In 1917, he enlisted in the United States Navy and signed up for aviation training, but although he became a capable pilot he was retained for service as an aviation mechanic.
His chance for fame came in 1925 when he was assigned to duty with Lieutenant Commander Richard E. Byrd’s naval aviation group attached to D. B. MacMillan’s expedition to Greenland in that year. Both his character and ability caught the attention of his commander, and he soon became Byrd’s close friend and personal pilot.
Together they planned a flight over the North Pole, and on a second expedition in the next year they carried out the plan, flying a 3-engine Fokker monoplane, the Josephine Ford, from Spitsbergen to the pole and back on May 9.
Both men were awarded the Medal of Honor for their feat, one of the rare peacetime awards of the Medal. Byrd was promoted to Commander and Bennett, by Act of Congress, to Warrant Mechanic.
He and Byrd then began planning for an air crossing of the Atlantic in their second plane, the America, but Bennett suffered serious injuries when the America crashed, opening the way for Charles Lindbergh to make the first trans-Atlantic flight.
Bennett was appointed second-in-command of Byrd’s 1928–30 expedition to the South Pole, most of the details he had planned. Before the expedition set out, he and Bernt Balchen set out to salvage the Bremen, the first aircraft to cross the Atlantic westwards, which had gone down off the coast of Labrador.

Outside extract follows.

Simulation summary

subsurface N_i in Pt(111) (2.1 × 10¹⁴ N atoms/cm², most stable position down to a depth of 2.15 Å) was studied in rev-vdW-DF2, where its height of N above the clean surface's top atoms equals -0.26 Å, its distance from N to the nearest Pt equals 1.92 Å and its Bader charge of N equals -0.64 e.
subsurface N_i in Ir(111) (nitrogen overlayer of 5.2 atoms/nm² (3 per cell), most loosely bound atom at its most stable interstitial site within a depth of 2.15 Å, others left adsorbed) was studied in rev-vdW-DF2, where its height of N above the clean surface's top atoms equals -0.44 Å, its distance from N to the nearest Ir equals 1.92 Å, its distance from N to the nearest other N of the layer equals 3.43 Å and its Bader charge of N equals -0.81 e.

On the way Bennett fell ill and died at Quebec, Canada, on 25 April 1928. He was mourned throughout the United States as a national hero, and Byrd christened his plane for that expedition the Floyd Bennett. He had also been awarded a special medal of the National Geographic Society, with its seal on the reverse side, presented by President Calvin Coolidge in 1926. He was buried in Section 3 of Arlington National Cemetery.
New York City’s first municipal airport, Floyd Bennett Field in Brooklyn (later Naval Air Station New York), and Floyd Bennett Memorial Airport in Glens Falls, New York, were named for him.